Exercise description: In the article about Larssen and Rogue, which team did Rogue knock out of the 2021 World Championship?

== Text provided ==

Emil “Larssen” Larsson’s excitement levels were at an all-time high after Rogue’s 2021 World Championship performance.

Despite falling short of qualification in the group of death, Rogue forced a three-way tie for second place and promptly knocked out 2019 world champions FunPlus Phoenix out of the competition.

Western fans and teams buzzed ahead of the offseason as AD carry Hans Sama impressed onlookers with his performances, and as Inspired emerged as a jungling powerhouse in Europe.

Larssen was buzzing too: unlike the 2020 World Championship where they suffered an early exit, they lit fireworks in their group, and many could see promise in their lineup as they were oh-so-close to making it. His teammates’ performances on stage, his scrim performances, and witnessing teams lift the trophy left him wanting more.

“Hans sama was performing super well, and I saw first-hand how popping off can help your career,” Larssen said. “I was very inspired by his performance. Also, seeing other teams lifting the Worlds trophy was very inspiring.”

“Knowing that I could do very well against the top teams was inspiring, since I did very well in scrims,” he added. “But we didn’t get to show it on stage, and I want to show it better than I did last year.”

Rogue often saw the victory screen in 2021 with Hans sama and Inspired on the lineup. Source: LoL Esports

However, the mid laner would be showing it without Inspired and Hans Sama. The players commanded attention as potential blockbuster signings, and they eventually left for North America.

And as Rogue lost them to free agency, European fans cried out and lashed out at the organization: how could they let their two best players go out like that? Who would replace them? How dare they do that? Rogue lost the offseason, no doubt.

In contrast, Larssen was understanding: the LEC is a business after all, and many things can happen during the offseason. And unlike the community, he had plenty of reasons to be happy about how Rogue bounced back from those departures.

“I was looking a lot at VoDs of players, and I’m very happy with the players we got,” he said.

Larssen was also familiar with the players joining him: he and assistant coach Blumigan were fond of Malrang as his playstyle, solo queue performance, and familiarity (particularly with Blumigan in the TCL) were enticing. As for Comp, he regarded his skill level highly and acknowledged that the AD carry might have been “unlucky” with his previous team.

With new teammates comes a new atmosphere and a new playstyle, both of which brought his already high levels of excitement up a notch.

“I’m mostly excited for this new year, because it’s completely different with how everything will work in the team,” he said, before adding, when asked about his higher levels of responsibility in the mid lane: “I’m not afraid of it: I’m very excited for it.”

As for postseason rest, Larssen would have none of it: what rest? “Usually, I like to reset a bit more than I did [in 2021], but […] I ended up playing quite a lot,” he said.

And it is paying off.

===
== Information shown ==

Machine-learning estimates, not calculations

With ML-predicted r2SCAN+rVV10, we obtain for Hf3Al3C5(0001) on PaIr3(100) a work per unit area to separate the interface into two free surfaces of 4.63 J/m2.
Calculations on MgPd(111) on Pt(110) with ML-predicted r2SCAN+rVV10 yield a work per unit area to separate the interface into two free surfaces of 4.19 J/m2.
With ML-predicted r2SCAN+rVV10, we obtain for Ga2AsP(112) [zincblende (110)] on ZnAs(010) a work per unit area to separate the interface into two free surfaces of 1.2 J/m2.
With ML-predicted r2SCAN+rVV10, we obtain for TaB2(10-12) on CaBr2(010) (remark: this method failed a lab check: work of separation) a work per unit area to separate the interface into two free surfaces of 0.78 J/m2.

Calculated results with some random noise added

Q: What does approximate HSE06 give for As(Si) diffusing via V(Si) with charge -2 in SiC (P63mc) (4H, unpaired electrons: 1)?
A: The energy barrier for diffusion (excluding formation) (within the (0 0 1) plane) is 2.82 eV.

Q: What does approximate HSE06 give for migration of interstitial silver in SnO2 (P42/mnm) (rutile, charge +1)?
A: The hopping barrier for long-range diffusion (along [0 0 1]) is 0.02 eV.

Task: estimate the approximate HSE06 result for mobile interstitial Mo in charge state +2 in La2O3 (hexagonal) (remark: The lowest form's or the saddle's largest moves, in the smaller cell and then in HSE06, add up to over 0.8 Å, so HSE06's value is less sure; If the spin changes on the way, to 2 unpaired electrons, the barrier in r2SCAN could be as low as 2.43 eV; If the spin changes on the way, to 2 unpaired electrons, the barrier in HSE06 could be as low as 2.43 eV).
Answer: hopping barrier for long-range diffusion (within the (0 0 1) plane) 2.75 eV

Q: What does approximate r2SCAN give for Si interstitial [+4] in wurtzite GaN (remark: In r2SCAN another form that isn't compact lies up to 0.1 eV below the one that the barrier counts from)?
A: The migration energy (within the (0 0 1) plane) is 2.17 eV.

Task: estimate the approximate r2SCAN result for interstitial C carrying total charge -2 in polar orthorhombic HfO2.
Answer: migration energy (along [0 0 1]) 1.56 eV

Task: estimate the approximate r2SCAN result for vacancy-mediated germanium diffusion in TiC (Fm-3m) (rock-salt, on Ti's site, paired with a vacancy of Ti) (remark: The search reached its limit of time before it had tried every likely hop, so a lower path is likelier than usual; The C atoms round a vacancy of Ti can bond to each other in many ways, of which a search meets only some).
Answer: hopping barrier for long-range diffusion (in all three dimensions) 4.3 eV

Q: What does approximate r2SCAN give for Co migration by the vacancy mechanism in W (Im-3m) (bcc, on W's site, paired with a vacancy of W)?
A: The migration enthalpy (in all three dimensions) is 1.81 eV.

Task: estimate the approximate r2SCAN result for substitutional Hf on the Ga sublattice diffusing with a Ga vacancy with charge -2 in GaAs (zinc-blende).
Answer: rate-limiting migration barrier (in all three dimensions) 1.82 eV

Machine-learning estimates, not calculations

| compound | method | remark | result |
|---|---|---|---|
| chromium(110) covered by Ta₆S(001) | ML-estimated r2SCAN+rVV10 | - | work per unit area to separate the interface into two free surfaces 4.3 J/m2 |
| Pm-3m PdCu3(100) on P6/mmm NdGa2(10-12) | ML-estimated r2SCAN+rVV10 | - | work per unit area to separate the interface into two free surfaces 2.9 J/m2 |
| AgMg(110)/rhombohedral trifluoride-type aluminum fluoride (11−20) | ML-estimated r2SCAN+rVV10 | this method failed a lab check: a work of adhesion's change between two substrates | reversible work per unit area to separate the interface into two free surfaces 0.5 J/m2 |
| nickel(111)/Ti-terminated Mn5Si3-type pentatitanium trisilicide (0001) | ML-estimated r2SCAN+rVV10 | this method has passed no lab check, and failed one on pairs that react | reversible work per unit area to separate the interface into two free surfaces 3.8 J/m2 |
| Nb₃Si(100) covered by ErMg(100) | ML-estimated r2SCAN+rVV10 | - | work per unit area to separate the interface into two free surfaces 3.3 J/m2 |
| thallium chloride (100) covered by Ta₂Te₃(20-1) | ML-estimated r2SCAN+rVV10 | this method failed a lab check: work of separation | work per unit area to separate the interface into two free surfaces 0.3 J/m2 |
| cubic lanthanum(100) covered by lanthanum tristannide (100) | ML-estimated r2SCAN+rVV10 | - | work per unit area to separate the interface into two free surfaces 2.3 J/m2 |
| P63/mmc AuSn(10-10) on I4/mcm TlInTe2(110) | ML-estimated r2SCAN+rVV10 | this method failed a lab check: work of separation | work per unit area to separate the interface into two free surfaces 0.9 J/m2 |
| germanium difluoride (101) covered by gold(111) | ML-estimated r2SCAN+rVV10 | this method failed a lab check: work of separation | work per unit area to separate the interface into two free surfaces 0.6 J/m2 |
| Al3Sc(111) on LaInO3(001) (orthorhombic perovskite structure) | ML-estimated r2SCAN+rVV10 | this method failed a lab check: a work of adhesion's change between two substrates | reversible work per unit area to separate the interface into two free surfaces 2.2 J/m2 |
| gold(100) covered by bismuth(01-12) | ML-estimated r2SCAN+rVV10 | - | work per unit area to separate the interface into two free surfaces 1.6 J/m2 |
| rubidium iodide (100) covered by cubic lanthanum aluminate (110) | ML-estimated r2SCAN+rVV10 | - | work per unit area to separate the interface into two free surfaces 0.3 J/m2 |
| hexagonal carbon(0001) covered by PtSb(10-11) | ML-estimated r2SCAN+rVV10 | - | work per unit area to separate the interface into two free surfaces 0.4 J/m2 |
| MgMoN₂(0001) covered by Ru₂Si(010) | ML-estimated r2SCAN+rVV10 | this method failed a lab check: work of separation | work per unit area to separate the interface into two free surfaces 2.2 J/m2 |
| protactinium(101) covered by HfW₂(100) | ML-estimated r2SCAN+rVV10 | - | work per unit area to separate the interface into two free surfaces 4.7 J/m2 |
| calcium hydride (011) covered by PrMg(100) | ML-estimated r2SCAN+rVV10 | this method failed a lab check: work of separation | work per unit area to separate the interface into two free surfaces 1.1 J/m2 |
Surrogate-model predictions

Si3N4, C(i) [+2], β-phase by estimated r2SCAN -> diffusion barrier 0.8 eV
SiC [F-43m], vacancy-mediated O diffusion, 3C, on Si's site, paired with a vacancy of Si, charge -2 by surrogate r2SCAN -> activation energy for migration 5.78 eV
ZnTe [F-43m], S_Te + V_Te complex with charge +2, zinc-blende by ML-r2SCAN -> migration barrier 1.46 eV
rutile TiO2, Y_Ti with a neighbouring V_Ti, q = -5 by ML-estimated r2SCAN -> kinetic barrier to long-range diffusion 2.01 eV
Ag [Fm-3m], P_Ag–V_Ag complex, fcc by ML-r2SCAN -> activation energy for migration 0.53 eV
Al2O3 [R-3c], P migration by the vacancy mechanism, corundum, on O's site, paired with a vacancy of O, charge -1 by ML-predicted HSE06 -> migration barrier 5.05 eV
bulk hexagonal BN, interstitial Pt atom in charge state +2 by ML-r2SCAN -> migration barrier 0.54 eV
zircon, ZrSiO4, interstitial C with charge -2 by ML-r2SCAN -> kinetic barrier to long-range diffusion 1.48 eV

Estimates for ideal, clean interfaces

According to ML-r2SCAN+rVV10, Ti2AlC(0001)/LaSb(100) has a separation work of 2.32 J m-2. According to ML-r2SCAN+rVV10, ZrAl3(101)/Nb3Se4(10-10) has a separation work of 1.79 J m-2. At the ML-r2SCAN+rVV10 level, W2B(101)/YGa2(0001) shows a separation work of 3.41 J m-2. At the ML-r2SCAN+rVV10 level, NdCd(100)/Sn(110) shows a separation work of 2.23 J m-2. According to ML-r2SCAN+rVV10, Pm-3m NbRh3(100) on P-421m BaTe3(001) (remark: this method failed a lab check: work of separation) has a separation work of 2.79 J m-2. According to ML-r2SCAN+rVV10, Im-3m Mo(110) on P213 RhSi(110) has a separation work of 4.07 J m-2. At the ML-r2SCAN+rVV10 level, InGaAs2(100) [zincblende (110)]/perovskite CaSnO3(001) shows a separation work of 1.25 J m-2. At the ML-r2SCAN+rVV10 level, rhombohedral LaAlO3(11-20)/Ca3SiO(001) shows a separation work of 1.03 J m-2. At the ML-r2SCAN+rVV10 level, F-43m BeS(110) on R-3 MgPdF6(01-12) shows a separation work of 0.81 J m-2. According to ML-r2SCAN+rVV10, a film of TiN(001) on TiC(001) (remark: this method has passed no lab check, and failed one on pairs that react) has an ideal work of separation (W_sep) of 1.36 J m-2. At the ML-r2SCAN+rVV10 level, ThO2(110)/ZnO(11-20) shows a separation work of 1.23 J m-2. At the ML-r2SCAN+rVV10 level, CuAl(001)/Ti3Al(0001) shows a separation work of 3.42 J m-2. At the ML-r2SCAN+rVV10 level, F-43m GaSb(111)B on R-3m RbLaS2(0001) shows a separation work of 0.47 J m-2. At the ML-r2SCAN+rVV10 level, CuGaSe2(110)/RbLaO2(10-14) shows a separation work of 0.43 J m-2. According to ML-r2SCAN+rVV10, MgCl2(0001)/TlBiS2(0001) has a separation work of 0.15 J m-2. According to ML-r2SCAN+rVV10, PdHg(101)/NdRhO3(011) (remark: this method failed a lab check: work of separation) has a separation work of 1.66 J m-2. According to ML-r2SCAN+rVV10, Ti2AlC(0001)/LuRh2(111) has a separation work of 5.31 J m-2. According to ML-r2SCAN+rVV10, Fm-3m HfN(100) on P-6m2 WN(10-10) has a separation work of 2.76 J m-2. According to ML-r2SCAN+rVV10, Ni3Si(100)/Ti2C(100) has a separation work of 4.35 J m-2. According to ML-r2SCAN+rVV10, a film of Li(110) on Si-terminated RuSi(111) (remark: this method has passed no lab check, and failed one on pairs that react) has an ideal work of separation (W_sep) of 2.54 J m-2. At the ML-r2SCAN+rVV10 level, LaRh(111)/YSi(010) shows a separation work of 1.79 J m-2. At the ML-r2SCAN+rVV10 level, cubic GaN(110)/PtS(101) shows a separation work of 1.12 J m-2. According to ML-r2SCAN+rVV10, fcc Co(110)/Ag(111) has a separation work of 2.71 J m-2. At the ML-r2SCAN+rVV10 level, Immm Ti3B4(001) on P3221 SiO2(10-10) (remark: this method failed a lab check: work of separation) shows a separation work of 3.37 J m-2.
Calculated results with some random noise added

Within approximate HSE06, Te on Si's site next to interstitial Si in silicon (remark: the host may rearrange around Te_Si–Si_i(0)) is found to have a binding energy, neutral complex from neutral partners of 2.03 eV.
Within approximate HSE06, Hf on Al's site in α-Al2O3 [R-3c] is found to have an energy of the 0/-1 transition below the conduction band bottom of 0.51 eV.
The Nb_Hf substitutional defect immediately neighbouring the Sc_Hf substitutional defect in monoclinic HfO2 was studied in approximate HSE06, where its E(0/-1) − E_VBM equals 3.79 eV.
Within approximate HSE06, the Si vacancy immediately neighbouring P on the Si sublattice in 4H-SiC (remark: P_Si–v_Si can rearrange into a lower defect; v_Si can rearrange into a lower defect) is found to have a binding energy (positive if they attract) (P_Si(+1) + v_Si(-1) → P_Si–v_Si(0)) of 0.71 eV.
Within approximate HSE06, the first-neighbour pair formed by substitutional C on the N site and Cd substituting for Ga in wurtzite GaN [P63mc] is found to have a binding energy associated with C_N(+1) + Cd_Ga(+1) → C_N–Cd_Ga(+2) of 2.9 eV.
Within approximate HSE06, Cl on interstitial sites, q = -1 in InP (zinc-blende) is found to have a diffusion barrier (in all three dimensions) of 1.02 eV.
A complex of the O monovacancy and N occupying one O site at nearest-neighbour separation in Hf0.5Zr0.5O2 in hafnia's polar orthorhombic form, with Hf and Zr in alternate (001) planes was studied in approximate HSE06 (remark: the host may rearrange around N_O–v_O(+7); N_O–v_O(+7) may not be converged; N_O–v_O(+5) may not be converged; a level of N_O–v_O may be missing), where its depth of the +7/+5 level below the CBM equals 4.77 eV.
The 1NN complex of S at a site normally held by N with substitutional O on the N site in wurtzite AlN was studied in approximate HSE06 (remark: at or just beyond a band edge in HSE06), where its ε(0/-1) above the valence band maximum equals 6.1 eV.
The Al_Ga-Mg_Ga pair in β-Ga2O3 was studied in approximate HSE06, where its binding energy, neutral complex from neutral partners equals -0.3 eV.
The first-neighbour pair formed by Si on the Zr sublattice and one Mg atom in place of a host Zr atom in monoclinic ZrO2 was studied in approximate HSE06 (remark: the host may rearrange around Mg_Zr–Si_Zr(0)), where its complex binding energy, Mg_Zr(0) + Si_Zr(0) → Mg_Zr–Si_Zr(0) equals 0.97 eV.
Within approximate r2SCAN, migration of interstitial Zr in SrTiO3 [I4/mcm] (tetragonal, charge +4) is found to have a migration barrier (in all three dimensions) of 2.42 eV.
A complex of substitutional Mg on the Si site and Al on the Si sublattice at nearest-neighbour separation in α-quartz SiO2 was studied in approximate HSE06, where its ε(-1/-2) above the valence band maximum equals 3.16 eV.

===

Problem solution: FunPlus Phoenix, the 2019 world champions.